1.1 Data Owner (DO) Setup: Hosting the Datasite
The DO prepares their machine to securely host the data and the RDS Dashboard.
| Step | Instruction | Command/Action |
|---|---|---|
| Install CLI | Install the SyftBox Command Line Interface for client interaction. | curl -fSL https://syftbox.net/install.sh | sh |
| Authenticate | Log in with your email to receive an OTP and obtain your refresh token. | cat ~/.syftbox/config.json |
| Deploy Dashboard | Run the RDS-Dashboard Docker container, using your email and token as environment variables. | See DO Quickstart for the full Docker command. |
| Access Dashboard | Verify the dashboard is running. | Navigate to localhost:8000 |
| Upload Data | Create a dataset container by uploading your private data and accompanying mock data. | Dashboard > Datasets > Add a Dataset |
1.2 Data Scientist (DS) Setup: Preparing the Client
The DS prepares their local development environment for writing and submitting Federated Learning jobs.

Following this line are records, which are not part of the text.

Computed values

formula  space group  system  functional  remark  result
alpha-quartz SiO₂  -  Sc on the Si site (Sc(Si)), N↑ − N↓ equivalent to 2 μB at q = +1 and 1 μB at q = 0, higher-lying local minimum at q = +1  DD-r2SCAN  the same atoms are lower as another defect; from an extrapolated curve; such barriers missed their lab check, and real ones can be far lower  hole capture barrier Eb (classical, CCD, initial charge state q = 0) 0.07 eV
hexagonal GeO₂  -  interstitial Ta atom (Taᵢ)  HSE06  a lower state may be missing; spin-orbit coupling matters here, and is left out; less sure for a partly filled d or f shell; an unsure finite-size correction; a charge may not be stable; the host's gap may be too narrow; the guest may have taken a host atom's site; this method missed its lab check  (5+/4+) level relative to the valence band maximum 1.07 eV; (5+/4+) level's depth below the conduction band minimum 4.78 eV
planar-constrained hexagonal h-Al₀.₈₃Sc₀.₁₇N with 2.08% of the cations replaced by Y  -  stress-free, Al₃₉Sc₈YN₄₈ SQS supercell, one configuration  r2SCAN+rVV10  -  effective coordination number of nitrogen 4.6; mean N bond length 1.985 angstrom
cluster of 6 Au atoms on Ru(0001)  -  lowest-energy 3D or upright configuration  r2SCAN+rVV10  -  closest Au···Au contact within the cluster 2.67 angstrom; d_min(Ru_surf) 2.65 angstrom; Bader net charge on the supported cluster (positive = electron-deficient) -1.15 e; Hirshfeld-partitioned net spin moment on the supported cluster 0.0 μ_B; cluster–support adhesion energy, E_adh (gas-phase cluster fixed in the adsorbed geometry as reference, positive for binding) 11.79 eV
monoclinic HfO₂  P2₁/c, no. 14  N on the O site complexed with Ba on the Hf site (N(O)–Ba(Hf)), charge +2, at a 3-fold site of O, C1 symmetry, local vibrational mode: the 2nd highest of 2, an asymmetric O-N-O stretch  RPBE at r2SCAN's lattice  its lab check passed, but had no case like this  ν_harm 834 cm-1
a single Co adatom on Cu(100) with Si in a quarter of its top layer  -  -  RPBE  the same calculation in r2SCAN+rVV10 missed its lab check on metal adatoms; the adatom is metastable, as it's lower once it enters or rearranges the surface; the added element's arrangement is assumed  adatom binding energy relative to the free atom (negative = bound) -2.919 eV
low-density a-InGaZnO₄ (ρ = 4.75 g/cm³)  -  O atom (of a hydroxyl; neighbours Zn at 2.05 Å (which has 5 O), In at 2.21 Å (5 O), In at 2.37 Å (6 O); H at 0.981 Å; 0.98 Å from the defect) at interstitial H (charge +1; as a hydroxyl; nearest metals In at 2.6 Å, In at 2.6 Å, Zn at 2.8 Å, In at 2.8 Å and Zn at 3.0 Å)  r2SCAN  not checked against measurements; a learned potential made the glass; without the cell's charged background, about 0.2 eV higher per unit of positive charge; with the core hole its sign may differ  initial-state O 1s core-level binding energy shift relative to the O average in the defect-free film 0.74 eV; initial-state contribution to the O 1s binding energy shift, referenced to the same atom with no defect present 1.00 eV
RuAl  Pm-3m  in tension along [211], other stresses relaxed  r2SCAN  not checked against measurements; run without spin, though a magnetic state lies lower at the highest stress; in r2SCAN an instability sets in before the peak  engineering tensile strain at peak stress 20 %
gas-phase dissociative ionization e⁻ + AlMe2Cl → AlMeCl + CH3⁺ + 2 e⁻  -  -  PBE0-D3(BJ)//ωB97X-D3(BJ)  not checked against measurements  thermodynamic energy threshold E_thr at 0 K 13.38 eV
amorphous Ga-Zn oxide (Ga:Zn = 2:1)  -  Ga atom (bonded to 4 O at 1.83 to 1.89 Å), defect-free, quenched sample 2  r2SCAN  such values missed their lab check; a learned potential made the glass  C_Q (e²qQ/h) of ⁷¹Ga -13.8 MHz; EFG asymmetry parameter η 0.38
reaction SiF₂(SH)(g) + e⁻ → SiF(SH)⁻(g) + F(g)  -  -  B2GP-PLYP-D3(BJ)//ωB97X-D3(BJ)  not checked against measurements  thermodynamic energy threshold E_thr at 0 K 4.06 eV
CH₃CH₂C* → CH₃CHC* + H* on N/Ti-terminated TiN(100)  -  -  r2SCAN+rVV10//rev-vdW-DF2  the same calculation in rev-vdW-DF2 missed its lab check  activation barrier relative to the adsorbed reactant 0.98 eV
Compound; Space group; Theory; Remark; Result
SnAu2Mg; No. 6; r2SCAN meta-GGA; -; "nearest-neighbour Au–Sn distance 2.73 Å; nearest-neighbour Mg–Au distance 2.83 Å; Au–Au nearest-neighbor distance 2.85 Å"
In3CoNa3O8; No. 166; r2SCAN+U shifted to the HSE06 gap; -; "refractive index in the long-wavelength limit 2.00; high-frequency dielectric constant ε_∞ 4.01; n(589 nm) 2.10; double refraction at long wavelengths 0.183; birefringence (λ = 589 nm) 0.226; Abbe number 12"
PdCoNb2; No. 123; r2SCAN meta-GGA; -; "ε_2^inter(3 eV) 17; ε_2^inter(5 eV) 12"
V2CsSbO8; No. 14; r2SCAN meta-GGA; -; "elastic modulus c11 105 GPa; elastic modulus c12 22.9 GPa; elastic modulus c13 23.0 GPa; elastic modulus c22 32.4 GPa; elastic modulus c23 7.7 GPa; elastic modulus c33 39.8 GPa"
PdBa3Te2O9; No. 164; r2SCAN meta-GGA; -; E_form -1.92 eV atom⁻¹
NpTlSe2F; No. 11; r2SCAN+rVV10; -; "Np 5f orbital occupancy per atom 3.9; DOS-weighted average of E − E_VBM over occupied Np 5f states -0.81 eV; Se 4p orbital occupancy per atom 4.4; DOS-weighted average of E − E_VBM over occupied Se 4p states -1.67 eV; F 2p orbital occupancy per atom 5.4; DOS-weighted average of E − E_VBM over occupied F 2p states -5.11 eV"
TiCr2K2S6; No. 12; r2SCAN meta-GGA; -; Weiss temperature 47 K
V3SiC; Cmcm; r2SCAN meta-GGA; -; "bandwidth of hyperbolic dispersion 0.00 eV; average interband ε₂ between 800 and 2500 nm 45"
BiY2K3S6; No. 12; r2SCAN+rVV10; -; "effective mass of holes in the a direction 1.1 m_e; m_h* (∥ b) 1.2 m_e; effective hole mass along the ab-plane normal 26 m_e"
CrW3B2; No. 42; r2SCAN meta-GGA; -; "real dielectric function ε_1(633 nm) 4.1; imaginary part of the relative permittivity at 633 nm 26"
IrNiLa2Ge4; No. 38; r2SCAN meta-GGA; -; "La 5d orbital occupancy per atom 2.2; centroid of the occupied La 5d PDOS (E_F = 0) -2.66 eV; La 4f orbital occupancy per atom 0.2; centroid of the occupied La 4f PDOS (E_F = 0) -1.81 eV; Ni 3d orbital occupancy per atom 8.8; centroid of the occupied Ni 3d PDOS (E_F = 0) -2.12 eV"
La3YbO4Se3; Amm2; r2SCAN meta-GGA; -; E_form -3.01 eV atom⁻¹
ThSrNa2Te4; No. 10; HSE06 hybrid DFT; -; "computed smallest valence-to-conduction band separation at the same k-point 1.88 eV; computed E_g (with SOC) 1.63 eV; computed minimum direct band gap with spin-orbit coupling 1.63 eV"
Sn2FeMgO6; No. 1; r2SCAN+U; -; absolute local spin moment on Fe including SOC 3.42 Bohr magnetons
C9H14N2O2; No. 4; r2SCAN+rVV10 shifted to the HSE06 gap; -; "direct absorption onset at α = 1 μm⁻¹ 5.99 eV; computed optical absorption onset relative to E_g 0.06 eV; direct absorption onset at α = 10 μm⁻¹ 6.12 eV; direct absorption coefficient at 589 nm 0.00 per μm; theoretical maximum power conversion efficiency of a 0.5 μm thick solar cell from direct absorption 0.0 %"
Ca4SrP8; No. 12; r2SCAN meta-GGA; -; elastic modulus c46 8.8 GPa
AuPtCa; No. 74; r2SCAN meta-GGA; -; "bare Drude plasma energy 3.85 eV; lowest unscreened intraband plasma energy over electric-field directions 3.61 eV; plasmonic figure of merit −ε′/ε″ at 633 nm 0.47; α_s (opaque sample) 37 %; T_lum (film thickness 10 nm) 29 %; bandwidth of hyperbolic dispersion 0.00 eV"
SrYCuSe3; Cmcm; r2SCAN meta-GGA; -; "slope of E_g versus pressure -19.0 meV/GPa; computed volume deformation potential of the band gap a_V 0.98 eV; computed dE_g^dir/d ln V -0.09 eV; bulk modulus (K) 51.2 GPa"
Pt2Sc5Sb; No. 140; r2SCAN meta-GGA; -; "Fermi-level DOS projected onto Sc 3d orbitals (per eV per Sc atom) 0.80; Fermi-level DOS projected onto Pt 5d orbitals (per eV per Pt atom) 0.092; Fermi-level DOS projected onto Sb 5s orbitals (per eV per Sb atom) 0.009; Fermi-level DOS projected onto Sb 5p orbitals (per eV per Sb atom) 0.090"
Y6ZnBi2; P-62m; r2SCAN+rVV10; -; density of states at the Fermi level with spin-orbit coupling 0.40 per eV per atom
SrZn2Ga2; I4/mmm; r2SCAN meta-GGA; -; bulk modulus B_0 58 GPa
Cr5V3; No. 123; r2SCAN meta-GGA; -; magnetic moment per atom 0.08 μ_B/atom
CdLiFrTe2; No. 119; r2SCAN shifted to the HSE06 gap with spin–orbit coupling; -; "refractive index in the long-wavelength limit 2.40; high-frequency dielectric constant ε_∞ 5.74; n(589 nm) 2.67; double refraction at long wavelengths 0.032; birefringence (λ = 589 nm) 0.046; direct absorption onset at α = 1 μm⁻¹ 2.05 eV"
NbTl2Br2Cl4; No. 12; r2SCAN+rVV10; -; absolute local spin moment on Nb including SOC 0.60 Bohr magnetons
ZrNd3Na3Se8; No. 166; HSE06 hybrid DFT; 4f levels left out; computed E_g 2.12 eV
Y3As2; No. 164; r2SCAN+rVV10; -; "volume-normalized absorption cross section of a small nanosphere in water (400–700 nm) 18 μm²/μm³; volume-normalized absorption cross section of a small nanosphere in water (700–1350 nm) 8.8 μm²/μm³"
PmHoO2Te; P21/m; r2SCAN meta-GGA; -; "Te 5s orbital occupancy per atom 1.7; DOS-weighted average of E − E_VBM over occupied Te 5s states -10.34 eV; Te 5p orbital occupancy per atom 4.8; DOS-weighted average of E − E_VBM over occupied Te 5p states -1.79 eV"
Al4GaIrSc; No. 123; r2SCAN meta-GGA; -; "average Bader volume per Sc atom 11.5 Å3; average Bader volume per Ir atom 41.2 Å3; average Bader volume per Ga atom 24.4 Å3; average Bader volume per Al atom 10.3 Å3"
Au2RuF8; P-1; r2SCAN+rVV10; -; "EFG V_zz (Ru) 11.2 ×10²¹ V/m²; EFG asymmetry parameter η at the Ru site 0.82; Ru quadrupolar coupling constant C_Q (absolute value) 125 MHz; highest Ru NQR frequency 34.0 MHz"
Ir3RuV4; No. 26; r2SCAN meta-GGA; -; "mean Bader charge on vanadium atoms 1.19 e; mean Bader charge on ruthenium atoms -0.79 e; mean Bader charge on iridium atoms -1.33 e"
Ba2MgSnSe5; Cmc21; r2SCAN+rVV10 shifted to the HSE06 gap; -; "n (E ∥ a, λ = 589 nm) 2.66; index of refraction along b at a wavelength of 589 nm 2.61; real part of the refractive index for E ∥ c at 589 nm 2.84"
MgYKTe3; No. 63; r2SCAN+rVV10; -; "mean Bader charge on potassium atoms 0.82 e; mean Bader charge on yttrium atoms 1.88 e; mean Bader charge on magnesium atoms 1.59 e; mean Bader charge on tellurium atoms -1.43 e"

| Step | Instruction | Command/Action |
|---|---|---|
| Install CLI | Install the SyftBox CLI locally. | curl -fSL https://syftbox.net/install.sh | sh |
| Install Dependencies | Install the required Python packages (e.g., Flower, Pytorch, Syft Flwr). | pip install syft_flwr (plus project-specific dependencies) |
| Clone Project | Get the source code for the FL job you intend to run. | git clone [project_url] |
| Client Initialization | Initialize secure connections to your client and the DO's datasite. | See DS Quickstart for Python code block. |
| Validate Logic | Use the mock data to test your model's code structure and logic without accessing private data. | Run FL workflow locally on mock data. |